(09-16-2022 09:13 PM)Poster Wrote: (09-16-2022 03:26 PM)Frank the Tank Wrote: (09-16-2022 03:09 PM)Claw Wrote: I still think Kansas fits the overall mold for an SEC school.
It would close up the geography nicely, add another state flagship, culturally compatible, and great basketball.
If football stays bad it pads the records of the winners. If it gets good that's a win too.
The SEC wasn't built on TV market analysis. I don't think their future expansion will be driven exclusively by TV revenue.

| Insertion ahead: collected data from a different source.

First-principles data

Q: What does DFT (LDA) give for tetragonal (P42/nmc) ZrO2 with Si on 3.12% of the cation sites and uncompensated vacancies on 1.56% of the O sites (stress-free, one quasi-random Zr31SiO63 cell) (remark: the same calculation in r2SCAN+rVV10 missed its lab check)?
A: The average clamped static dielectric constant is 33.2, the lowest principal low-frequency permittivity at constant strain, electronic plus ionic is 26.6, the intermediate principal static dielectric constant at constant strain is 35.3 and the largest principal static relative permittivity ε^S is 37.8.

Task: estimate the r²SCAN+rVV10 result for polar orthorhombic (Pca21) HfO2 with Nd on 6.25% of the cation sites and compensating vacancies on 1.56% of the O sites ((001) film at +2% biaxial strain, one quasi-random Hf30Nd2O63 cell, single domain, axis 1 the long one and 3 along the polarization as counted from fluorite) (remark: not checked against measurements).
Answer: elastic constant C44 86 GPa, elastic constant C55 63 GPa and elastic constant C66 100 GPa

Q: What does PBEsol on r²SCAN geometries give for vacancy-mediated tungsten diffusion in molybdenum mononitride (MoN) in Pnma, #62 (on the Mo site, paired with a V_Mo, axes b < c < a) (remark: not checked against measurements; the perfect host can distort, which makes this less sure; activation energies built on it missed their lab check)?
A: The migration energy along [100] is 3.14 eV, the upper limit on the migration energy for diffusion in all three dimensions is 3.31 eV and the peak energy of the highest impurity–vacancy exchange step, measured from the most strongly bound impurity–vacancy pair is 2.70 eV.

Task: estimate the ωB97M-V/C-PCM//B3LYP-D4 result for the oxidation of the Si–Ge bond in Si(OSiH3)3-GeH3 (a cluster model of native-oxide-covered SiGe) by aqueous peracetic acid (with 3 extra water molecules treated explicitly, 1 mol L⁻¹ etchant, oxidation via a multistep mechanism) (remark: this method missed its lab check; ωB97M-V's barriers for Ge and SiGe are far above those from measured etch rates).
Answer: maximum Gibbs energy rise from the reactants or any minimum to a later transition state at 25 °C 100.9 kJ/mol and log10 of the Eyring rate constant per bond (s⁻¹) at 25 °C and 1 M etchant -4.9

Task: estimate the vdW-DF2 result for CoCp(CO)2 adsorbed on bare Ni(111) (adsorbed without dissociation, 1.20/nm²).
Answer: shortest C_ads–Ni_surf bond distance 1.90 Å

Task: estimate the HSE06 (relaxed in HSE06) result for substitutional N at the O site in a-InGaZnO with In:Ga:Zn = 2:3:1 (first shell of the O site before the defect is introduced: Ga at 1.83 Å, In at 2.01 and 2.33 Å) (remark: a learned potential made the glass; not checked against measurements, and a related check on crystals missed; one site in one model).
Answer: donor ionization energy (+/0) 1.30 eV, (0/-) level's depth below the conduction band minimum 1.05 eV, (+/-) level relative to the valence band maximum 1.72 eV, (+/0) level relative to the valence band maximum 1.59 eV and acceptor ionization energy (0/-) 1.85 eV

Task: estimate the r²SCAN ΔSCF on r²SCAN+rVV10 geometries result for an O atom (in CO; bonded to C) of reacted CO (inserted into a surface Si-N bond) on amorphous Si3N4 with NH2 and NH surface densities of 4.3 and 4.3 nm⁻², respectively (at a coverage of 0.86/nm²) (remark: its lab check passed, but had no case like this; one small patch, and a learned potential made the glass; the surface is metastable, as it has a lower form; other products may be lower).
Answer: O 1s binding energy (referenced to the vacuum level of the adsorbate-free surface, calibrated to one measured line) 534.82 eV

Q: What does RPBE on rescaled r²SCAN geometries give for a freestanding (0001) thin film (t = 1.75 nm) of molybdenum phosphide (MoP) in P-6m2, #187 (11 atomic planes, Mo termination on each side, ordered H adsorption on the top surface at 5.5 atoms nm⁻², [1-100] transport at 300 K) (remark: not checked against measurements)?
A: The ballistic electrical conductance per unit width with a rigid -0.2 eV shift of the Fermi level is 13.9 G₀/nm, the ballistic electrical conductance per unit width with a rigid -0.1 eV shift of the Fermi level is 12.7 G₀/nm, the ballistic electrical conductance per unit width with a rigid +0.1 eV shift of the Fermi level is 12.7 G₀/nm and the ballistic electrical conductance per unit width with a rigid +0.2 eV shift of the Fermi level is 13.3 G₀/nm.

Q: What does HSE06-D3(BJ)//r²SCAN+rVV10 with a ωB97M-V cluster correction give for the etch step (*Si)(*SiH)2SiH + HBr(g) → (*Si)(*SiH)SiHBr + *SiH2 (HBr breaking the Si-Si chain bond) on Si(110), with one H on each top Si atom (1.25 nm² cell) (remark: not checked against measurements)?
A: The adsorption energy E_ads before reaction (negative = exothermic) is -0.15 eV and the relative energy of the product (separated reactants = 0) is -0.05 eV.

Q: What does HSE06 on r²SCAN geometries give for a Ga atom (bonded to 5 O; to 6 O without the defect; 3.88 Å from the defect) at interstitial H (charge -1; as H on metal; nearest metals In at 1.8 Å, Zn at 2.0 Å, In at 2.8 Å, Ga at 2.9 Å and Zn at 3.2 Å) in a-InGaZnO (In:Ga:Zn = 1:3:2) (remark: such values missed their lab check; a learned potential made the glass; usually not the lowest form at this charge)?
A: The ⁷¹Ga quadrupole coupling C_Q (eQV_zz/h) is 20.3 MHz.

Task: estimate the PBE0-D3(BJ)//ωB97X-D3(BJ) result for the gas-phase dissociative ionization e⁻ + Zn(NHMe) → Zn⁺ + NHMe + 2 e⁻ (remark: not checked against measurements).
Answer: thermodynamic energy threshold E_thr at 0 K 9.95 eV

Task: estimate the HSE06-D3//r²SCAN+rVV10 result for hydroxylated monoclinic ZrO2(-111) with 2.3 terminal OH, 2.3 bridging OH and 2.3 H2O per nm², with SiCl4 adsorbed (adsorbed without dissociation, 0.75/nm²) (remark: not checked against measurements; at best metastable, as a reacted form is lower in r2SCAN+rVV10; a bond of the surface opens).
Answer: electronic adsorption energy ΔE_ads, exothermic negative -1.72 eV

Task: estimate the transition-state theory on ωB97M(2)//PBE0-D3(BJ) with Lindemann falloff result for the gas-phase reaction SiI3OCH3 → SiIOCH3 + I2 (remark: the same calculation in ωB97M-V missed its lab check on main-group rates; the program warned about an electronic state).
Answer: log10 of the rate constant in s⁻¹ at 300 °C in 100 Pa of N2 -14.8

Task: estimate the rev-vdW-DF2 result for the loss of one H atom from adsorbed CH3C(O)CHCHC(CC)CC to the Ru(10-11) surface, leaving CH2C(O)CHCHC(CC)CC* and H* (remark: the barrier may be far too high, as the path may not begin at the reactant's lowest pose).
Answer: length of the breaking C-H bond in the transition state 1.41 Å, abs(ν_imag) at the TS, rigid slab 792 cm⁻¹, net QTAIM charge on the adsorbate in the transition state -2.12 e and zero-point energy correction to the forward activation energy -0.15 eV

Task: estimate the B2GP-PLYP-D3(BJ)//ωB97X-D3(BJ) result for the gas-phase dissociative ionization e⁻ + SiF3(NEt2) → SiF2(NEt2) + F⁺ + 2 e⁻ (remark: not checked against measurements).
Answer: thermodynamic energy threshold E_thr at 0 K 24.30 eV

Q: What does transition-state theory on rev-vdW-DF2//r²SCAN+rVV10 (no better than guessing on published processes) give for the initial uptake of MoO2Cl2 after the inhibitor 3-hexyne (100 Pa; a layer with a one-molecule gap in each cell wherever it stays) on bare Mo(110) vs. hydroxylated m-ZrO2(-111), σ(μ-OH) = 4.5 nm⁻² (p_precursor = 10 Pa) (remark: this method missed its lab check on sticking probabilities; first steps on ideal surfaces, not a film's selectivity; this approach missed its lab check on selectivity; uptake on Mo(110) may be too high; uptake on ZrO2 is rough)?
A: The decadic logarithm of the uptake rate ratio r(Mo(110))/r(ZrO2) at 250 °C is 0.0, the decadic logarithm of the uptake rate ratio r(Mo(110))/r(ZrO2) at 400 °C is 0.0 and the decadic logarithm of the uptake rate ratio r(Mo(110))/r(ZrO2) at 550 °C is 0.0.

Eh - I don't know about that here.
Texas A&M and Missouri were additions with the clear intent of adding households for creating a conference TV network (which was eventually launched).
Texas and Oklahoma are massive national brands that clearly help the national Tier 1 TV contracts along with UT being the flagship of a monster state.
Those schools may all fit into the SEC for reasons other than TV money, but they certainly all definitely added a ton of TV revenue at the times of their respective expansions.
You’re correct to a point, but there still isn’t a lot of evidence that the SEC would make a Maryland/Rutgers type expansion.
And I’m not sure the SEC really wanted Mizzou that much- they mostly seem to have been selected because the SEC couldn’t find anybody else to be Texas A&M’s partner.
Mizzou2SEC was a website which preexisted their entry by 2 years. SEC fans were being primed for N.C. State and Va Tech while ESPN was working hard with Deloss Dodds about considering the ACC and bringing pals (N.D. & Oklahoma and possibly Kansas). The SEC would get A&M, Missouri, Va Tech, and N.C. State and the SEC and ACC would move to 16 each with an ACCN opening a year following the SECN.
The idea was to scoop all of the B12 value before FOX got wind of it. The 2 conferences would have been set up for rivalries and would have given ESPN two massive content conferences to pit against each other.
It's why John Pennington (Mr. SEC) was selling folks weekly on NCSt and Va Tech and the value they would bring. It's why Clay Travis was pimping the same and hyping the potential value of the SECN with ridiculous numbers.
There were 3 issues which arose which created chaos.
1. Duke, UNC, Wake, and UVa allegedly realized that without Va Tech and NC State's votes and given Dodds relationship with Swarbrick that BC, Pitt & Cuse could side with ND on ACC matters while OU, Ga Tech, Clemson, Miami, and Texas could easily join forces with ND and the Big East schools and outvote Tobacco Road. So they balked in the final stages.
2. Maryland needing a cash infusion and which was counting on what would have been a huge boost in ACC revenue bolted when it fell apart and of course it never went public in a trial and Maryland got out relatively cheaply by today's standards.
3. Boren at Oklahoma never really bought in and insisted on Oklahoma State's inclusion. When he got no encouragement on the initial deal he shopped the same to the SEC leading many to believe Missouri was Oklahoma's replacement. They weren't and the SEC's hands were tied by their contracts renegotiation clause which required 2 new markets before ESPN would adjust value. OSU would have been a duplicate market. The SEC was willing to entertain adding OU as a third but not with OSU.
Anyway it fell apart, and as with all realignment deals that fail it never happened, except their was fallout evidence everywhere.
When the SEC "allegedly" met with Va Tech at the Greenbriar in W.V. the Dude of W.V. saw the flight tracker on the SEC's jet and assumed West Virginia was headed to the SEC. It wasn't. To appease the SEC FSU and Clemson were announced on a crawler on ESPN as headed to the SEC which in the wake of the failed deal they were supposedly cleared to do until. Until N.D. countered ESPN with a partial deal like the Big East had given them but not if the 2 big football schools left. Clemson and FSU were pulled within a few days and full carriage was offered the SECN as a salve.
The fictitious misinterpretation of the Gentlemen's agreement was put out when in reality it had been Slives request for S. Carolina and Florida not to nominate instate rivals as they had wanted to do to protect their donation games and ticket priorities, Florida having nominated FSU in '90. Slive promised them if we added 2 new markets first all restrictions would be lifted and profit would be the only future qualifier.
And finally the ACC got a 2 million dollar bump not to have a network. Oh, and due to ESPN's near coup of all B12 value schools GOR's were instituted in the B12 to protect FOX's investment and in the ACC to keep schools from bolting like Maryland now that they would be stuck at a low value compared to other conferences.
My point is Missouri was not a sub. They were a market add where one school secured a whole state. Odd fit? Yes, but they weren't a perfect fit anywhere.
Texas and Oklahoma which had been in talks with the SEC since '87-88 moved back to ESPN's front burner for the SEC and now they are here.
All of this is why if something happens to the ACC you can bet ESPN will want their top brands completely within their control, and that's not the Big 10.